| Your assignment |
According to the customer experience article, how much more do studies show people will pay for a superior customer experience?

| Document text |

........

Customer experience is revolutionizing the business world


Ready or not, the customer experience revolution is here. 
 
And while awareness is still growing for this nascent business trend that’s sweeping blue chip corporate C-Suites and technology start-ups alike, companies that don’t get on board soon with this customer experience uprising will quickly be left behind.
 
Author, educator and business leadership consultant Jeofrey Bean put it this way: Businesses that provide an extraordinary customer experience are more profitable and sustainable than their competition. They dominate their industries, marginalize competing companies and even disrupt other established markets.
 
We may know that this transformation is happening, but exactly what is customer experience (or CX)?
 
Bean defined it as how customers perceive their interactions with your company. It’s a complex mash-up of physical, emotional and often psychological processes that make up the customer encounter or overall experience. 
 
Business customers and consumers in general are no longer just spending their dollars on a product or service; they are buying into a shared purpose with a company and that starts from the initial contact point and doesn’t end when they sign a contract, leave the store or log off the computer.
 
Bean, principal of Del Mar Research and author of two books on the subject, said an authentic customer experience is just as valuable as a high-quality product or service. 
 
Studies show that people will pay 5 to 25 percent more for a superior customer experience. And according to research firm Gartner Inc., 89 percent of U.S. companies polled expect to compete in the global marketplace this year on the strength of their customer experience efforts.
 
Companies like Apple, Amazon, Starbucks and REI as well as newer start-ups including Square, Tesla and Airbnb, are notable examples of early customer experience adapters that have surpassed their competition.
 
This is the focus of his first book, "The Customer Experience Revolution," based on in-person interviews with high-profile CX leaders that have changed how we do business forever.

........

| Dataset content |
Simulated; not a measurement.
{"formula": "FeRuIr2", "space_group": "I4/mmm", "property": "relaxed structure and formation energy", "method": {"name": "r²SCAN", "program": "dft", "known_error": "On magnetic metals in our tests, it missed measured formation enthalpies by 0.08 eV per atom and volumes by 2% on average. Its competing phases and elements may have used any of our builds. Put on one zero, their energies agreed within 0.13 meV per atom in nine of ten, but about one magnetic run in fifty ended in another state."}, "notes": ["A learned potential took the relaxation's first steps, and DFT finished it. No distortion of lower symmetry was looked for, except any that an order of spins or orbitals brings, so the crystal may be unstable against one.", "The values with spin–orbit coupling rest on a further run, with no atom moved and the spins started along c. All the others leave it out.", "The hull is built from a list of measured and predicted phases of these elements, in the same method. Most of those were relaxed by a learned potential and then loosely by DFT, which in a few left the potential's cell as it was.", "In our tests the cohesive energies of 22 transition metals missed by 0.4 eV per atom on average, and a compound carries its elements' errors in proportion.", "The states at the Fermi level are averaged over about 0.1 eV.", "The formation energy is relative to ferromagnetic bcc Fe, hcp Ru and fcc Ir.", "Our list of phases has no other structure of this formula, so none was compared.", "r²SCAN puts the magnetic metals Cr, Fe and Co too low in energy beside many of their compounds, so one that has been made can seem unstable, most of all where that element is among its competing phases. In our tests, the formation energies of CoSb, Co₂P, Zr₂Co, HfCo₂, FeGe, FeSi and Cr₃Si lay about 0.1 to 0.2 eV per atom above measured ones, but those of Pt's alloys with Cr or Fe (CrPt₃, FePt, FePt₃ and Fe₃Pt) lay about as far below.", "r²SCAN can give a metal moments that are too large, or that the real one lacks, and can choose the wrong order."], "caution": "Some of these results are doubtful; see the notes after them.", "values": {"formation_energy_eV_per_atom": -0.055, "energy_above_hull_meV_per_atom": 71, "cohesive_energy_eV_per_atom": 6.36, "band_gap_eV": 0.0, "states_at_fermi_level_per_eV_per_atom": 0.87, "unenhanced_sommerfeld_coefficient_mJ_per_K2_per_mol_of_atoms": 2.06, "density_g_per_cm3": 16.56, "volume_Å3_per_atom": 13.57, "magnetic_order": "antiferromagnetic", "kind_of_order_is_decided_in_this_method": true, "net_moment_μB_per_formula_unit": 0.0, "formation_energy_with_spin_orbit_eV_per_atom": -0.06, "band_gap_with_spin_orbit_eV": 0.0, "states_at_fermi_level_with_spin_orbit_per_eV_per_atom": 0.89, "dimensions_of_bonding": 3, "is_polar": false, "nearest_neighbours_Å": {"Fe–Ru": 2.67, "Ir–Ir": 2.67}, "neighbours": {"Fe": "4 Ru at 2.67 Å and 8 Ir at 2.68 Å [cuboctahedron]", "Ru": "4 Fe at 2.67 Å and 8 Ir at 2.68 Å [cuboctahedron]", "Ir": "4 Ir at 2.67 Å, 4 Fe at 2.68 Å and 4 Ru at 2.68 Å [cuboctahedron]"}, "shortest_distances_of_other_pairs_Å": {"Fe–Fe": 3.78, "Ru–Ru": 3.78}, "lowest_mixture_of_other_formulas": [{"formula": "FeIr", "space_group": "Pm-3m", "share_of_atoms": 0.5, "formation_energy_eV_per_atom": -0.2, "structure_is_by_analogy": true}, {"formula": "RuIr", "space_group": "Pmma", "share_of_atoms": 0.5, "formation_energy_eV_per_atom": -0.052, "structure_is_from": "our own calculations"}], "energy_above_that_mixture_meV_per_atom": 71}, "structure": {"cell": {"a": 3.776, "c": 7.615}, "sites": [["Fe", "2a", 0, 0, 0], ["Ru", "2b", 0, 0, 0.5], ["Ir", "4d", 0, 0.5, 0.25]], "relaxed_in": "r²SCAN", "before_relaxation": {"source": "a calculated one from the Alexandria database", "space_group": "I4/mmm", "cell": {"a": 3.797, "c": 7.639}, "sites": [["Fe", "2a", 0, 0, 0], ["Ru", "2b", 0, 0, 0.5], ["Ir", "4d", 0, 0.5, 0.25]]}}, "notes_on_the_results": {"notes": ["A non-collinear magnetic order, of which none was calculated, is likely to be lower."]}, "run_times": {"relaxation_and_ground_state": ["The learned potential PET-OMat, first guess at the structure, which DFT may not use (4 atoms): 13 s on 4 vCPUs (AMD EPYC).", "r²SCAN single point, 8 runs: from 6 s (4 atoms, 600 k-points, light settings) to 27 s (8 atoms, 300 k-points, spin-polarised, light settings) on 4 vCPUs (Intel Xeon), summing to 1.8 min.", "r²SCAN single point, 7 runs (spin-polarised): from 16 s (16 atoms, 256 k-points, light settings) to 2.2 min (16 atoms, 1,200 k-points) on 16 vCPUs (Intel Xeon), summing to 5.9 min.", "r²SCAN relaxation (4 atoms, 800 k-points, spin-polarised, 6 steps): 26 s on 4 vCPUs (Intel Xeon).", "r²SCAN relaxation, 4 runs (spin-polarised): from 15 s (4 atoms, 3,888 k-points, 4 steps) to 59 s (16 atoms, 200 k-points, 4 steps) on 16 vCPUs (Intel Xeon), summing to 1.9 min.", "r²SCAN single point with band energies (16 atoms, 1,200 k-points, bands at 315 k-points, spin-polarised): 3.0 min on 16 vCPUs (Intel Xeon).", "r²SCAN single point with density of states (16 atoms, 96 k-points, 768-point k-mesh for the density of states, spin-polarised): 54 s on 16 vCPUs (Intel Xeon).", "r²SCAN+SOC single point with density of states (16 atoms, 96 k-points, 768-point k-mesh for the density of states): 3.0 min on 16 vCPUs (Intel Xeon).", "Together these used 4.1 vCPU-hours."]}}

........

| Answer to this task |
5 to 25 percent more.